A seemingly chance encounter with a woman called Poker Alice on the train leads Michael to a cattle ranch in Texas where he immediately demonstrates skills in taming a wild stallion using his mother’s old Irish lore and is employed on a cattle drive.
Both SF and Fantasy have frequently overlapped with Crime, Thriller and Romance genres but the true Fantasy Western is scarce. The Flight Of Michael McBride takes Michael out onto theTexas plains on a round-up and Midori Snyder sets the scene with detail. The cowboy banter, jokes at city boy Michael’s expense, and the dirt and tiredness of trail riding draw the story along until the camp is attacked.
Although Michael can see the fantastical creatures attacking his new friends, to them it is a panther, then a water snake. Nevertheless they begin to fear whatever it is that haunts him, and fuelled further by tales of Coyote and the mysterious Night Hatchet, they banish him from their party and he goes off on his own into the Texan wilderness.
Up to this point, two-thirds of the way in, The Flight Of Michael McBride has been an above average fantasy of faerie intrusion, made interesting by an uncommon setting and evocative writing. Michael’s transition from soft-handed, rich city boy to horse charmer and ‘one of the boys’ is too easily facilitated as in many similar fantasies but Snyder tells her story deftly and at a confident pace. The recognition of the role of place in faerie adds focus and by linking Mexican and Native American myths in Snyder goes new places.

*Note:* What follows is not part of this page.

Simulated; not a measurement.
{"formula": "SrPbSnBr6", "space_group": "P4_2nm", "property": "Bader charges", "method": {"name": "r²SCAN+rVV10, with Bader's analysis of the density", "program": "our DFT code", "known_error": "In our tests on over 100 crystals, our DFT code's and VASP's mean charges of an element differed by 0.01 e in the median, and by about 0.3 e at most, in perchlorates, where our DFT code's match a calculation with all the electrons."}, "notes": ["A Bader charge is not an oxidation state: in a salt it's usually smaller, and in an alloy it also counts how the atoms share the space.", "Our own script averages the atoms' charges, and gives any maximum of the density on a bond between two like atoms of a non-metal or metalloid to those atoms.", "The values leave out spin–orbit coupling.", "The remaining notes are on the crystal's structure and ground state.", "Without spin–orbit coupling, the gap in r²SCAN+rVV10 of a halide of Tl or Pb is typically about 10% too narrow.", "With spin–orbit coupling a gap in r²SCAN+rVV10 is usually too narrow, so it needn't be nearer the real one than the gap without."], "values": {"mean_charges_e": {"Sr": 1.6, "Pb": 1.23, "Sn": 1.24, "Br": -0.68}, "mean_basin_volumes_Å3": {"Sr": 19.8, "Pb": 25.5, "Sn": 23.6, "Br": 43.1}}, "structure": {"cell": {"a": 7.022, "c": 13.648}, "sites": [["Sr", "2a", 0, 0, 0], ["Pb", "2a", 0, 0, 0.3326], ["Sn", "2a", 0, 0, 0.667], ["Br", "4c", 0.1964, 0.1964, 0.5022], ["Br", "4c", 0.197, 0.197, 0.8293], ["Br", "4c", 0.2016, 0.2016, 0.168]], "relaxed_in": "r²SCAN+rVV10", "starting_structure": "a calculated one from the Alexandria database"}, "ground_state": {"method": "r²SCAN+rVV10", "program": "our DFT code", "energy_above_hull_meV_per_atom": 63, "magnetic_order": "none"}, "notes_on_the_results": {"notes": ["The basins leave out 3% of the cell, where the density is under 0.001 electrons per bohr³."]}, "run_times": {"this_property": ["Our DFT code, r²SCAN+rVV10 single point with Bader charges (18 atoms, 64 k-points): 86 s on 4 vCPUs (Intel Xeon)."]}}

Then there is a significant, abrupt dislocation as Michel’s viewpoint is left aside with the human world and we are thrust into the ongoing feud between the Morrigu and Red Cap Finnvarr, with the vicious Night Hatchet a further threat. Michael, fleeing and aided by coyote, is transformed into a crow and must battle. Disorienting scenes of flight, fall, shifting awareness increase the dramatic tension and then he is rescued by tough, bow-wielding, fast-talking frontierswoman Annie Mae.
The inevitable climax pits Michael against Red Cap to rescue Annie, reveals his true ancestry, and of course, ties things up neatly.
Michael’s flight is literal and metaphorical, motivated by multiple emotions, fear, love, guilt, hate, and resentment and although much of the plot is standard, Snyder’s unique touches and balance of myth and reality raise her novel well above the routine. It’s not without faults, of course. The role of Poker Alice is not explained sufficiently, and I’d have liked more of Annie Mae’s robust and earthy character. The crow scene is striking and evocative, but tonally at odds with the rest, and a crow’s cry of alarm transliterated as ‘Kwak!’ was a wrong note. Nevertheless Midori Snyder is an intelligent, original, and confident fantasist and The Flight Of Michael McBride a very worthy and memorable fantasy novel.